PROBLEM
List each distinct command-line option, written with its leading hyphen, that appears in the forum thread about extracting ePub and PDF metadata with ExifTool.

START PAGE TEXT

I have a book in both ePub and in PDF. I would like to extract the following tag information, present in both files, in JSON format:
<XMP-dc:Creator>
<rdf:Bag>
<rdf:li>Radhakrishnan Nagarajan</rdf:li>
<rdf:li>Marco Scutari</rdf:li>
<rdf:li>Sophie Lèbre</rdf:li>
</rdf:Bag>
</XMP-dc:Creator>
So, I use -j -G1 -struct
switches to get as close to the original metadata as possible.
To my surprise this is what I get for the ePub file:
"XMP-dc:Creator": "Sophie Lèbre"
While I get the proper response on the PDF file:
"XMP-dc:Creator": ["Radhakrishnan Nagarajan","Marco Scutari","Sophie Lèbre"]
Is this a bug or a feature, or rather my ignorance?
Could you send me the ePub file so I can take a look? (philharvey66 at gmail.com)
- Phil
I sent you a PM with the links.
I got the files, thanks.
This is a bit complicated. The difference is that the metadata in the ePub isn't XMP. It is XML, and ExifTool is patched to read this as if it were XMP. Unfortunately, due to this the -struct option doesn't work as it would with XMP. I can perhaps look into patching this too, but at the moment you have two options:
1) Use -G1:4 instead of -G1. Then you will get the extra Creators as separate tags.
2) Drop the -struct option. (for some reason this works to return Creator as a list)
But in general, we can't ever expect the -struct option to function correctly for XML metadata. ExifTool doesn't officially support XML because there is just too much variation in the structure.
- Phil
Thanks for the prompt response, thanks for looking into the issue.
I will try to implement one of your suggested solutions.

END PAGE TEXT
START RECORDED DATA

Relaxed surfaces of Na4Cd2Cu6As4S13 (I-42m)

Miller indices refer to the conventional cell with roughly a = 10.9 Å, c = 11.4 Å. A slab's termination, or an adsorbate's site, needn't be the most stable one. Unless it was free, the lattice is the bulk crystal's, which may come from another functional.

A (110) slab (8 As, 4 Cd, 12 Cu, 8 Na and 26 S atoms), relaxed in r2SCAN with the first 22 atoms held:
58
Lattice="9.4762 0 0 -2.6519 9.0976 0 0 0 29.981" pbc="T T F"
S 1.179 1.572 12.849
Cu 4.685 3.594 12.791
Cu 2.139 5.504 12.791
S 6.908 3.587 12.931
S 1.51 7.635 12.931
Na 7.993 1.113 13.054
Na -1.169 7.985 13.054
S 4 2.448 14.574
S 1.231 4.525 14.574
As 1.721 2.295 14.871
Cd 4.738 0 14.99
Cd -1.326 4.549 14.99
As 5.133 6.843 15.11
S 7.412 6.997 15.407
S 4.643 9.074 15.407
Na 4.895 3.436 16.927
Na 1.929 5.661 16.927
S 7.574 3.086 17.05
S 4.591 6.121 17.132
S 0.844 8.135 17.05
Cu 8.203 0.955 17.19
Cu -1.379 8.143 17.19
As 2.479 2.358 7.347
S 1.731 4.512 7.57
S 4.597 2.503 7.913
Na 2.866 9.027 8.19
Cd -0.116 3.525 8.99
S 1.382 1.521 9.261
Na -1.669 7.813 9.337
S 7.101 4.3 9.51
S 1.051 7.418 9.533
Cu 2.179 5.48 9.555
Cu 4.891 3.789 9.691
S 3.99 8.668 10.74
Cu 4.371 6.458 10.999
Cu 2.027 2.631 11.09
As 1.788 8.928 11.071
S 3.365 4.452 11.205
As 7.908 5.064 11.489
S 6.521 6.803 11.551
S 3.109 2.254 18.43
As 4.496 0.515 18.492
S 6.778 9 18.776
As 7.852 4.379 18.91
Cu 5.439 7.18 18.891
Cu 0.959 1.909 18.982
S 0.578 4.12 19.241
Cu -1.173 8.338 20.29
Cu 8.243 0.932 20.426
S 7.115 2.869 20.448
S 1.037 8.849 20.471
Na 4.395 3.264 20.644
S 4.794 6.07 20.719
Cd 3.296 8.074 20.991
Na -0.546 4.478 21.791
S -1.467 7.051 22.068
S 5.143 9.06 22.411
As 5.892 6.906 22.634

A (110) slab (8 As, 4 Cd, 12 Cu, 8 Na and 26 S atoms), relaxed in r2SCAN with the first 24 atoms held:
58
Lattice="9.4762 0 0 -2.6519 9.0976 0 0 0 28.3898" pbc="T T F"
As 1.721 2.295 11.32
S 4 2.448 11.617
S 1.231 4.525 11.617
Na 7.993 1.113 13.136
Na -1.169 7.985 13.136
S 1.179 1.572 13.341
S 6.908 3.587 13.26
S 1.51 7.635 13.26
Cu 4.685 3.594 13.399
Cu 2.139 5.504 13.399
Cu 2.073 2.763 14.99
S 3.412 4.549 14.99
As 8.039 4.601 14.99
Cu 4.751 6.334 14.99
S 6.965 6.536 14.99
S 4.326 8.515 14.99
As 2.167 9.006 14.99
S 1.179 1.572 16.64
Cu 4.685 3.594 16.582
Cu 2.139 5.504 16.582
S 6.908 3.587 16.721
S 1.51 7.635 16.721
Na 7.993 1.113 16.844
Na -1.169 7.985 16.844
S 3.555 1.842 7.204
S 0.773 3.929 7.204
S 0.072 0.097 7.345
Cu 1.383 1.844 7.594
As 8.169 4.289 7.565
As 1.832 9.043 7.565
Cu 5.675 7.565 8.014
Cu 8.272 0.82 9.029
S 4.518 6.023 8.965
Cu -1.528 8.171 9.029
Na 4.914 3.288 9.128
Na 1.782 5.637 9.128
S 7.648 2.979 9.295
S 0.72 8.176 9.295
S 7.331 6.934 10.798
S 4.605 8.979 10.798
As 5.049 6.731 11.038
Cd 4.739 0.027 11.314
Cd -1.3 4.557 11.314
S 4.036 2.505 18.415
S 1.275 4.575 18.415
As 1.765 2.353 18.67
Cd 8.17 4.368 18.894
Cd 1.907 9.066 18.894
S 7.221 6.762 18.987
S 4.471 8.824 18.987
As 4.899 6.53 19.158
Cu 7.754 1.334 20.205
Cu -0.889 7.818 20.205
Na 5.254 3.334 20.942
Na 1.731 5.977 20.942
S 8.007 3.221 21.063
S 0.851 8.588 21.063
S 4.491 5.987 21.194

A (101) slab (8 As, 4 Cd, 12 Cu, 8 Na and 26 S atoms), relaxed in r2SCAN with the first 22 atoms held:
58
Lattice="9.4762 0 0 3.4122 8.8405 0 0 0 29.013" pbc="T T F"
S 9.559 2.181 11.744
Cu 7.337 2.304 11.81
S 6.064 4.16 11.81
As 10.691 4.186 11.765
Cu 4.791 6.015 11.81
S 6.652 0.186 11.875
As 7.785 8.693 11.854
Cu 4.725 3.241 13.34
Cu 7.337 5.033 13.447
S 3.831 1.214 13.514
S 9.559 5.148 13.525
S 3.883 7.04 13.566
Na 1.169 0.802 13.802
Cd 10.802 7.41 13.76
S 3.831 4.042 15.211
S 6.652 5.971 15.346
As 4.373 6.147 15.631
Na 10.645 3.981 15.71
Na 7.547 8.497 15.71
As 7.471 1.772 15.789
S 10.226 8.423 16.074
S 9.63 1.519 16.209
S 10.493 8.746 7.332
S 10.03 1.545 7.637
Na 7.775 8.598 7.846
Na 10.793 4.174 7.901
As 4.732 6.32 8.008
As 7.91 1.687 8.128
S 6.916 6.052 8.279
S 3.97 4.259 8.355
Na 10.944 7.475 9.812
Cd 1.404 0.84 10.015
S 3.916 1.26 10.093
S 9.583 5.173 10.105
S 4.147 7.242 10.083
Cu 7.368 5.084 10.228
Cu 4.618 3.374 10.274
Na 4.037 2.9 17.634
Cd 7.328 5.072 17.669
S 6.718 2.593 17.801
Cu 0.705 0.395 18.041
S 2.913 0.448 18.015
S 9.874 5.374 17.973
Cu 10.817 7.384 17.975
S 11.944 8.661 19.469
S 6.065 6.233 19.603
Cu 3.819 6.526 19.64
As 7.316 8.163 19.694
Cu 7.117 1.707 19.759
S 3.111 4.368 19.764
As 10.303 4.084 19.869
Cu 0.885 0.021 20.576
Cu 11.005 7.122 20.624
Cd 4.169 2.444 21.08
S 2.832 0.252 21.482
S 9.88 5.506 21.507
Na 7.201 4.802 21.739
S 6.459 2.226 21.763

A (211) slab (12 As, 6 Cd, 18 Cu, 12 Na and 39 S atoms), relaxed in r2SCAN with the first 33 atoms held:
87
Lattice="9.4762 0 0 0.7603 15.6105 0 0 0 27.8963" pbc="T T F"
Cu 5.485 13.754 11.59
Cu 4.791 1.312 11.651
Cd 4.738 5.522 11.828
Na 4.895 9.466 11.852
S 7.574 9.22 12.13
S 7.295 5.703 12.204
Cu 8.097 15.253 12.578
S 0.844 15.314 12.703
As 7.785 3.609 13.027
As 8.231 11.258 12.977
S 0.587 3.888 13.212
S 0.914 10.83 13.215
Cu 8.203 7.424 13.286
S 4.591 13.513 13.611
S 3.883 1.322 13.684
Cd 1.326 1.545 14.037
Na 1.929 13.212 14.013
S 3.495 5.681 14.096
Cu 1.273 5.755 14.214
S 3.552 9.1 14.176
Cu 1.339 8.923 14.274
S 7.412 15.117 14.692
As 5.133 15.127 15.027
S 7.243 3.959 15.145
As 4.627 7.407 15.116
S 9.476 7.362 15.141
Na 4.895 11.266 15.093
Na 4.581 3.458 15.189
S 7.574 10.901 15.155
Cu 8.137 5.802 16.008
Cu 8.203 8.97 16.068
Cd 8.15 13.179 16.246
Na 7.547 1.513 16.27
S 5.327 13.728 7.462
Na 1.186 2.877 7.625
S 3.629 1.56 7.925
S 6.898 7.868 7.93
S 6.705 3.093 8.375
As 5.694 11.647 8.382
As 4.538 3.522 8.526
S 1.085 5.561 8.726
Cd 3.314 13.798 8.815
Cu 5.643 15.559 8.799
S 7.846 11.824 8.885
Na 7.783 5.568 9.147
Cu 5.174 7.616 9.055
S 1.158 9.037 9.05
Cd 8.148 9.273 9.504
Cu 7.11 1.366 9.677
S 1.015 13.895 9.667
S 9.333 1.715 9.85
Cu 8.244 13.737 9.895
As 1.376 7.161 10.224
S 4.602 12.031 10.414
S 3.706 7.411 10.551
Na 1.766 11.179 10.597
As 1.116 0.134 10.724
Na 1.491 3.795 10.716
S 6.861 15.284 10.715
S 4.169 3.268 10.818
S 0.884 1.25 16.592
S 1.222 13.43 16.659
S 3.375 7.376 17.117
Cu 1.132 7.703 17.068
As 1.573 3.217 17.578
S 3.82 2.848 17.729
As 1.778 11.461 17.713
S 4.096 11.745 17.654
Cd 4.698 9.333 17.843
S 7.153 9.101 18.05
S 7.383 5.633 18.123
Cu 1.024 15.202 18.085
Na 4.652 5.347 18.42
S 7.284 13.211 18.629
S 6.599 1.077 18.749
Cu 5.037 13.405 18.809
Cu 4.357 1.029 18.864
S 0.528 7.839 19.19
Na 7.881 3.362 19.546
As 7.87 7.382 19.452
As 8.509 14.946 19.52
Na 8.525 10.813 19.624
Cu 1.909 0.779 19.684
S 0.988 2.73 19.673
Cu 2.542 13.846 19.748
S 1.452 11.981 19.833
S 4.294 15.031 20.127

A (312) slab (16 As, 8 Cd, 24 Cu, 16 Na and 52 S atoms), relaxed in r2SCAN with the first 45 atoms held:
116
Lattice="9.4762 0 0 4.1725 23.6837 0 0 0 26.2835" pbc="T T F"
Na 7.547 4.169 10.987
S 6.908 16.206 10.985
Cu 4.685 16.3 11.087
S 10.986 21.531 11.052
S 0.75 3.979 11.305
S 7.295 11.846 11.394
Cd 7.39 0.29 11.699
Cd 4.738 12.131 11.699
S 3.412 18.052 11.699
As 8.039 18.092 11.666
As 1.407 6.14 11.758
S 0.471 0.538 12.034
S 7.243 8.474 11.96
S 3.566 5.763 12.071
S 10.655 14.71 12.337
Cu 11.615 19.805 12.31
Na 4.581 8.252 12.411
Na 7.993 14.226 12.474
S 10.064 10.251 12.723
Cu 1.379 2.431 12.777
Cu 11.549 16.681 12.842
As 7.785 10.323 13.05
As 5.133 22.318 13.234
S 6.204 4.243 13.338
S 7.412 22.626 13.363
Cu 3.991 4.088 13.468
Cu 4.685 18.337 13.532
S 6.908 18.421 13.644
Na 7.547 6.543 13.835
S 6.147 0.869 13.897
Na 10.959 12.516 13.898
Cu 3.925 0.964 13.999
S 10.226 6.195 13.964
S 4.162 12.327 14.217
S 10.707 20.194 14.306
S 2.652 2.716 14.611
As 7.279 2.756 14.577
Cd 10.802 8.637 14.611
Cd 8.15 20.479 14.611
As 4.819 14.487 14.669
S 3.883 8.885 14.946
S 10.655 16.821 14.871
S 6.978 14.111 14.983
Cu 1.379 4.468 15.222
S 4.591 23.057 15.249
S 8.843 3.531 7.157
As 8.276 5.779 7.169
S 3.17 11.481 7.54
S 10.41 6.372 7.563
Na 4.915 13.552 7.873
S 7.596 13.244 7.967
S 3.611 8.092 8.136
Na 8.201 20.517 8.095
S 3.662 3.2 8.297
Cu 10.699 10.964 8.279
Cu 7.43 2.572 8.382
Cu 10.909 8.389 8.438
S 10.588 19.236 8.578
As 4.472 10.038 8.689
Cd 1.363 4.08 8.763
As 11.516 21.234 8.806
S 7.773 23.435 8.751
S 4.214 20.827 8.912
S 9.154 9.64 9.06
S 10.832 15.799 9.075
S 7.259 6.138 9.176
Cd 8.405 15.158 9.179
Na 4.51 5.724 9.278
Cu 8.157 11.632 9.315
Na 5.129 23.337 9.378
As 3.958 1.63 9.871
Cu 7.929 8.063 9.936
S 6.317 1.831 10.005
Cu 11.344 17.745 10.048
As 11.283 13.954 10.32
S 4.075 14.27 10.44
S 6.96 19.582 10.419
Cu 4.758 19.389 10.504
Cu 10.756 9.896 10.601
S 3.489 10.148 10.812
Na 8.309 21.928 10.957
Na 8.039 16.607 15.322
Na 11.412 22.584 15.339
S 4.019 18.662 15.684
Cu 1.417 1.288 15.841
Cu 3.552 10.933 15.96
As 11.166 18.672 15.962
S 6.705 7.476 16.32
S 9.817 12.626 16.309
Cu 3.857 3.4 16.399
As 4.39 7.186 16.407
Cu 7.582 12.569 16.447
S 6.084 3.049 16.561
Cd 7.377 5.15 16.922
S 9.803 9.196 16.877
S 4.102 14.501 16.861
Na 10.814 15.036 16.986
Cd 5.244 16.84 17.014
Na 4.856 21.011 16.974
Cu 7.551 9.425 17.056
S 7.586 21.052 17.071
S 9.822 4.885 17.169
Cu 5.122 12.573 17.291
As 11.031 11.081 17.393
As 8.728 22.993 17.404
Cu 7.816 19.012 17.57
Cu 4.999 10.018 17.875
S 0.879 1.439 17.983
S 6.722 11.275 18
S 7.464 16.977 17.973
S 10.699 22.47 18.025
Na 7.647 1.346 18.142
Na 1.548 7.028 18.306
S 3.988 8.163 18.346
S 3.285 4.016 18.444
As 1.205 3.456 18.861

END RECORDED DATA

ANSWER SECTION
-j
-G1
-struct
-G1:4